Managed to scrounge up a couple of old 100bar pressure transducers - so the hydraulic adapters between the 10mm bike fittings and 12mm landy clutch slaves are going to incorporate a G1/4' pressure tapping which should be quite neat. Have not checked the transducers are working yet so hope they are ok.

As a fall back if the transducers are no good i will use the simple load cell scheme on the hydraulic cylinder, still sketching up the conversion of the cylinders to simulate the braking load points but the piston and cylinder design should make this quite simple as its already designed to take a rod in compression that would normally operate the clutch arm.
Would be very interesting to compare the output of the two sensors in terms of precision, noise, response time etc.

MaX.
First quote i found...
The standard design of modern pressure transmitters already allows rise times of ≤ 2 ms.

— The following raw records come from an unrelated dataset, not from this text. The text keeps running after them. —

Relaxed structures from a DFT study of the reaction SiCl3* → SiCl2* + Cl* (decomposition of an adsorbed fragment; the group's Cl moves to a surface Si atom that is two bonds from its site, and its Si atom bonds to a surface Ge atom that is two bonds from its site) at the two atoms of one dimer (Si-SiCl3 and Si-Cl) on otherwise clean Si0.5Ge0.5(001)-2×1, strained to the lattice of Si (−2.0%)

They can include metastable forms and reference structures, such as a clean host or a free molecule. Learned potentials proposed many of the starting structures, and made any amorphous part.

A slab (Cl4Ge55H32Si58), relaxed in r2SCAN+rVV10 with the first 64 atoms held:
149
Lattice="15.3748 0 0 0 15.3748 0 0 0 25" pbc="T T F"
H 1.922 0.803 6.033
H 5.766 0.766 6
H 9.609 0.803 6.033
H 13.453 0.766 6
H 1.922 3.04 6.033
H 9.609 3.04 6.033
H 5.766 3.078 6
H 13.453 3.078 6
H 1.922 4.647 6.033
H 5.766 4.647 6.033
H 9.609 4.61 6
H 13.453 4.61 6
H 1.922 6.884 6.033
H 5.766 6.884 6.033
H 9.609 6.922 6
H 13.453 6.922 6
H 1.922 8.453 6
H 5.766 8.453 6
H 9.609 8.453 6
H 13.453 8.491 6.033
H 13.453 10.728 6.033
H 1.922 10.765 6
H 5.766 10.765 6
H 9.609 10.765 6
H 1.922 12.335 6.033
H 5.766 12.335 6.033
H 9.609 12.297 6
H 13.453 12.335 6.033
H 1.922 14.571 6.033
H 5.766 14.571 6.033
H 9.609 14.609 6
H 13.453 14.571 6.033
Si 1.922 1.922 7.018
Ge 5.766 1.922 7.018
Si 9.609 1.922 7.018
Ge 13.453 1.922 7.018
Si 1.922 5.766 7.018
Si 5.766 5.766 7.018
Ge 9.609 5.766 7.018
Ge 13.453 5.766 7.018
Ge 1.922 9.609 7.018
Ge 5.766 9.609 7.018
Ge 9.609 9.609 7.018
Si 13.453 9.609 7.018
Si 1.922 13.453 7.018
Si 5.766 13.453 7.018
Ge 9.609 13.453 7.018
Si 13.453 13.453 7.018
Si 0 1.922 8.424
Ge 3.844 1.922 8.424
Si 7.687 1.922 8.424
Ge 11.531 1.922 8.424
Ge 0 5.766 8.424
Si 3.844 5.766 8.424
Ge 7.687 5.766 8.424
Ge 11.531 5.766 8.424
Ge 0 9.609 8.424
Si 3.844 9.609 8.424
Si 7.687 9.609 8.424
Si 11.531 9.609 8.424
Ge 0 13.453 8.424
Ge 3.844 13.453 8.424
Si 7.687 13.453 8.424
Si 11.531 13.453 8.424
Si 7.661 -0.001 9.798
Si 15.316 0.031 9.812
Ge 7.672 3.817 9.843
Ge 15.324 3.815 9.847
Si 3.896 3.871 9.797
Si 11.584 3.852 9.848
Ge 3.825 7.682 9.813
Ge 7.66 7.713 9.842
Ge 11.558 7.706 9.829
Si 15.359 7.682 9.818
Si 0.005 11.535 9.811
Ge 3.879 11.509 9.831
Si 7.696 11.529 9.768
Si 11.573 11.542 9.762
Ge 11.525 15.339 9.873
Ge 3.836 15.37 9.881
Si 1.844 0.031 11.147
Ge 1.973 3.816 11.145
Si 1.876 7.717 11.146
Si 9.615 7.695 11.14
Si 1.913 11.514 11.124
Si 9.64 11.553 11.05
Ge 9.645 3.821 11.21
Si 9.534 15.333 11.187
Si 13.458 0.017 11.292
Ge 5.754 3.848 11.339
Si 13.434 3.832 11.318
Ge 5.728 7.69 11.329
Ge 13.491 7.694 11.304
Ge 5.831 11.539 11.29
Ge 13.477 11.553 11.256
Ge 5.792 15.354 11.342
Si 9.699 9.641 12.35
Si 1.917 1.898 12.524
Si 9.583 1.86 12.545
Ge 1.91 5.788 12.539
Si 1.93 9.63 12.472
Si 9.507 13.385 12.492
Ge 1.888 13.453 12.496
Ge 9.6 5.822 12.589
Si 13.431 1.921 12.697
Si 13.549 9.634 12.692
Si 13.501 13.489 12.686
Ge 5.71 1.916 12.829
Ge 13.476 5.744 12.798
Ge 5.75 5.782 12.847
Ge 5.746 9.62 12.779
Ge 5.794 13.423 12.859
Si 7.908 9.632 13.787
Ge 11.521 9.569 13.912
Ge 11.447 13.435 13.912
Ge 0.037 1.876 14.042
Si 0.123 9.546 13.995
Si 3.693 9.715 14.048
Ge 7.777 1.771 14.144
Si 3.675 2.002 14.092
Ge 11.463 2.063 14.083
Si 0.089 5.926 14.13
Si 3.721 13.28 14.082
Si 0.028 13.587 14.076
Ge 3.743 5.645 14.226
Ge 11.441 5.706 14.162
Si 7.826 13.439 14.178
Ge 7.751 5.897 14.274
Si 2.8 7.714 14.826
Si 0.927 11.579 14.768
Ge 10.489 0.022 14.921
Si 0.947 3.903 14.853
Ge 2.84 15.315 14.891
Ge 8.765 3.819 15.037
Ge 10.81 11.486 15.206
Si 10.888 7.734 15.264
Si 8.506 7.961 15.316
Si 8.37 11.374 15.277
Si 0.573 7.779 15.533
Si 8.217 15.277 15.647
Ge 0.458 0.01 15.698
Si 11.068 3.849 15.667
Ge 3.187 11.499 15.664
Ge 3.204 3.751 15.762
Si 7.827 9.653 16.865
Cl 5.774 9.504 17.101
Cl 11.693 7.848 17.166
Cl 11.732 11.63 17.178
Cl 8.652 9.722 18.737

A slab (Cl4Ge55H34Si58), relaxed in r2SCAN+rVV10 with the first 64 atoms held:
151
Lattice="15.3748 0 0 0 15.3748 0 0 0 25" pbc="T T F"
H 1.922 0.803 6.033
H 5.766 0.766 6
H 9.609 0.803 6.033
H 13.453 0.766 6
H 1.922 3.04 6.033
H 9.609 3.04 6.033
H 5.766 3.078 6
H 13.453 3.078 6
H 1.922 4.647 6.033
H 5.766 4.647 6.033
H 9.609 4.61 6
H 13.453 4.61 6
H 1.922 6.884 6.033
H 5.766 6.884 6.033
H 9.609 6.921 6
H 13.453 6.921 6
H 1.922 8.453 6
H 5.766 8.453 6
H 9.609 8.453 6
H 13.453 8.491 6.033
H 13.453 10.728 6.033
H 1.922 10.765 6
H 5.766 10.765 6
H 9.609 10.765 6
H 1.922 12.335 6.033
H 5.766 12.335 6.033
H 9.609 12.297 6
H 13.453 12.335 6.033
H 1.922 14.571 6.033
H 5.766 14.571 6.033
H 9.609 14.609 6
H 13.453 14.571 6.033
Si 1.922 1.922 7.018
Ge 5.766 1.922 7.018
Si 9.609 1.922 7.018
Ge 13.453 1.922 7.018
Si 1.922 5.766 7.018
Si 5.766 5.766 7.018
Ge 9.609 5.766 7.018
Ge 13.453 5.766 7.018
Ge 1.922 9.609 7.018
Ge 5.766 9.609 7.018
Ge 9.609 9.609 7.018
Si 13.453 9.609 7.018
Si 1.922 13.453 7.018
Si 5.766 13.453 7.018
Ge 9.609 13.453 7.018
Si 13.453 13.453 7.018
Si 0 1.922 8.424
Ge 3.844 1.922 8.424
Si 7.687 1.922 8.424
Ge 11.531 1.922 8.424
Ge 0 5.766 8.424
Si 3.844 5.766 8.424
Ge 7.687 5.766 8.424
Ge 11.531 5.766 8.424
Ge 0 9.609 8.424
Si 3.844 9.609 8.424
Si 7.687 9.609 8.424
Si 11.531 9.609 8.424
Ge 0 13.453 8.424
Ge 3.844 13.453 8.424
Si 7.687 13.453 8.424
Si 11.531 13.453 8.424
Si 15.317 0.027 9.81
Ge 7.66 3.819 9.838
Ge 15.325 3.815 9.846
Si 3.894 3.871 9.796
Si 11.578 3.853 9.841
Ge 3.832 7.682 9.813
Ge 7.669 7.71 9.846
Ge 11.561 7.705 9.827
Si 15.365 7.684 9.815
Si 0.002 11.536 9.813
Ge 3.879 11.509 9.831
Si 7.697 11.531 9.768
Si 11.572 11.542 9.763
Si 7.666 15.372 9.801
Ge 11.522 15.338 9.873
Ge 3.839 15.37 9.882
Si 1.845 0.029 11.145
Ge 1.972 3.815 11.147
Si 1.88 7.715 11.144
Si 9.626 7.687 11.148
Si 1.913 11.513 11.122
Si 9.64 11.56 11.053
Ge 9.635 3.835 11.193
Si 9.538 15.338 11.198
Si 13.458 0.004 11.287
Ge 5.745 3.846 11.341
Si 13.428 3.829 11.307
Ge 5.732 7.683 11.331
Ge 13.496 7.704 11.295
Ge 5.831 11.538 11.29
Ge 13.474 11.555 11.261
Ge 5.794 15.357 11.344
Si 9.693 9.642 12.339
Si 1.913 1.895 12.524
Si 9.546 1.885 12.522
Ge 1.91 5.788 12.54
Si 1.929 9.628 12.469
Si 9.519 13.388 12.512
Ge 1.891 13.451 12.496
Ge 9.574 5.817 12.591
Si 13.442 1.914 12.675
Si 13.538 9.635 12.697
Si 13.489 13.486 12.702
Ge 5.716 1.912 12.833
Ge 13.495 5.748 12.773
Ge 5.747 9.618 12.776
Ge 5.755 5.779 12.853
Ge 5.797 13.422 12.858
Si 7.909 9.624 13.781
Ge 11.498 9.596 13.904
Ge 0.033 1.876 14.04
Ge 11.448 1.965 14.005
Si 0.119 9.549 13.989
Si 3.692 9.708 14.043
Ge 11.446 13.391 13.965
Ge 7.789 1.834 14.136
Si 3.674 1.996 14.085
Ge 11.461 5.783 14.117
Si 0.089 5.931 14.131
Si 3.725 13.276 14.084
Si 0.029 13.59 14.075
Ge 3.744 5.638 14.226
Si 7.827 13.428 14.185
Ge 7.767 5.848 14.258
Si 2.8 7.707 14.823
Si 0.932 11.582 14.76
Si 0.94 3.904 14.851
Ge 2.841 15.311 14.891
Ge 10.442 15.352 14.929
Si 10.836 3.843 15.327
Si 10.855 7.769 15.254
Si 8.467 7.937 15.31
Si 8.394 11.363 15.267
Ge 10.825 11.455 15.285
Ge 8.407 3.811 15.438
Si 0.572 7.785 15.532
Si 8.176 15.303 15.616
Ge 0.458 0.012 15.697
Ge 3.188 11.491 15.66
Ge 3.196 3.743 15.757
H 11.453 11.468 16.681
Si 7.824 9.653 16.849
H 7.936 3.758 16.897
Cl 11.688 7.916 17.146
Cl 5.775 9.521 17.122
Cl 11.721 3.727 17.198
Cl 8.68 9.733 18.715

A slab (Cl4Ge55H32Si58), relaxed in r2SCAN+rVV10 with the first 64 atoms held:
149
Lattice="15.3748 0 0 0 15.3748 0 0 0 25" pbc="T T F"
H 1.922 0.803 6.033
H 5.766 0.766 6
H 9.609 0.803 6.033
H 13.453 0.766 6
H 1.922 3.04 6.033
H 9.609 3.04 6.033
H 5.766 3.078 6
H 13.453 3.078 6
H 1.922 4.647 6.033
H 5.766 4.647 6.033
H 9.609 4.61 6
H 13.453 4.61 6
H 1.922 6.884 6.033
H 5.766 6.884 6.033
H 9.609 6.921 6
H 13.453 6.921 6
H 1.922 8.453 6
H 5.766 8.453 6
H 9.609 8.453 6
H 13.453 8.491 6.033
H 13.453 10.728 6.033
H 1.922 10.765 6
H 5.766 10.765 6
H 9.609 10.765 6
H 1.922 12.335 6.033
H 5.766 12.335 6.033
H 9.609 12.297 6
H 13.453 12.335 6.033
H 1.922 14.571 6.033
H 5.766 14.571 6.033
H 9.609 14.609 6
H 13.453 14.571 6.033
Si 1.922 1.922 7.018
Ge 5.766 1.922 7.018
Si 9.609 1.922 7.018
Ge 13.453 1.922 7.018
Si 1.922 5.766 7.018
Si 5.766 5.766 7.018
Ge 9.609 5.766 7.018
Ge 13.453 5.766 7.018
Ge 1.922 9.609 7.018
Ge 5.766 9.609 7.018
Ge 9.609 9.609 7.018
Si 13.453 9.609 7.018
Si 1.922 13.453 7.018
Si 5.766 13.453 7.018
Ge 9.609 13.453 7.018
Si 13.453 13.453 7.018
Si 0 1.922 8.424
Ge 3.844 1.922 8.424
Si 7.687 1.922 8.424
Ge 11.531 1.922 8.424
Ge 0 5.766 8.424
Si 3.844 5.766 8.424
Ge 7.687 5.766 8.424
Ge 11.531 5.766 8.424
Ge 0 9.609 8.424
Si 3.844 9.609 8.424
Si 7.687 9.609 8.424
Si 11.531 9.609 8.424
Ge 0 13.453 8.424
Ge 3.844 13.453 8.424
Si 7.687 13.453 8.424
Si 11.531 13.453 8.424
Si 15.318 0.027 9.808
Ge 7.659 3.819 9.839
Ge 15.324 3.815 9.846
Si 3.894 3.871 9.796
Si 11.576 3.853 9.844
Ge 3.829 7.681 9.81
Ge 7.668 7.71 9.847
Ge 11.562 7.705 9.827
Si 15.366 7.684 9.813
Si 0.003 11.536 9.812
Ge 3.879 11.509 9.83
Si 7.698 11.531 9.77
Si 11.574 11.543 9.763
Si 7.667 15.372 9.803
Ge 11.521 15.338 9.876
Ge 3.839 15.37 9.881
Si 1.845 0.03 11.144
Ge 1.972 3.815 11.147
Si 1.88 7.715 11.143
Si 9.628 7.688 11.149
Si 1.913 11.513 11.121
Si 9.643 11.563 11.054
Ge 9.632 3.833 11.197
Si 9.537 15.338 11.206
Si 13.46 0.005 11.285
Ge 5.744 3.846 11.342
Si 13.428 3.83 11.308
Ge 5.728 7.681 11.327
Ge 13.497 7.702 11.293
Ge 5.83 11.537 11.29
Ge 13.475 11.555 11.26
Ge 5.793 15.356 11.342
Si 9.689 9.647 12.339
Si 1.912 1.895 12.524
Si 9.552 1.889 12.535
Ge 1.909 5.789 12.54
Si 1.928 9.628 12.468
Si 9.513 13.383 12.521
Ge 1.891 13.451 12.494
Ge 9.579 5.812 12.596
Si 13.444 1.913 12.673
Si 13.541 9.634 12.693
Si 13.494 13.487 12.698
Ge 5.713 1.911 12.832
Ge 13.495 5.75 12.773
Ge 5.741 9.614 12.771
Ge 5.753 5.78 12.852
Ge 5.792 13.422 12.856
Si 7.901 9.621 13.776
Ge 11.506 9.591 13.903
Ge 0.032 1.875 14.041
Ge 11.459 1.969 14.013
Si 0.12 9.547 13.989
Si 3.691 9.706 14.041
Ge 11.457 13.388 13.967
Ge 7.778 1.831 14.145
Si 3.672 1.996 14.084
Ge 11.465 5.781 14.123
Si 0.089 5.93 14.13
Si 3.722 13.276 14.082
Si 0.03 13.589 14.074
Ge 3.743 5.638 14.226
Si 7.817 13.423 14.186
Ge 7.761 5.85 14.26
Si 2.798 7.706 14.822
Si 0.931 11.58 14.759
Si 0.939 3.903 14.851
Ge 2.839 15.311 14.889
Ge 10.449 15.351 14.918
Si 10.833 3.844 15.33
Si 10.853 7.768 15.253
Si 8.467 7.937 15.305
Si 8.367 11.359 15.265
Ge 10.818 11.453 15.294
Ge 8.393 3.812 15.462
Si 0.57 7.783 15.533
Si 8.183 15.295 15.609
Ge 0.456 0.011 15.697
Ge 3.188 11.49 15.658
Ge 3.196 3.743 15.756
Si 7.81 9.646 16.847
Cl 11.684 7.922 17.145
Cl 5.762 9.493 17.122
Cl 11.739 3.732 17.193
Cl 8.668 9.728 18.711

Yeah but that is without any filtering I suppose. As soon as you have noise (from the electronics, D/A convertes or from the sensor itself) you start doing filtering and moving averages and your response time suffers.

MaX.

Having done a lot of this stuff in my real world job i am not too concerned about the noise, the pressures, forces and voltages are high enough to mask out any low level noise issues (often find myself working in microvolt environments). From experience the major source of problems is poor grounding schemes, floating earths etc. This is often overlooked but is probably the most important aspect in getting clean signals. Proper attention to the difference between earthing/drain/grounding and realizing the importance of the various voltage potentials that may exist between what is commonly termed the 'ground' point can often solve what seem puzzling electrical problems.

Warning.... this bit will be of no interest to 99%of readers unless your thinking of building something with multiple power supplies... ::) lol....
Consider the case of USB power from the PC and another source from a wall wart, without checking you cannot guarantee that both will have the same 'ground' potential and currents may circulate between them generating noise voltages. The common one is confusing 0volts with GND or earth, these can easily have a few or maybe even a few hundred volts potential difference and the currents flowing could be significant. Seen equipment destroyed by people attaching grounded mains powered scope probes to the 0 volt point on a piece of equipment without realising the difference in potential - battery powered scopes are better as the low side can 'float' to the equipments ground reference voltage without damage. 

Filtering and amplifying should always be the last option and is often not required if other issues are sorted first.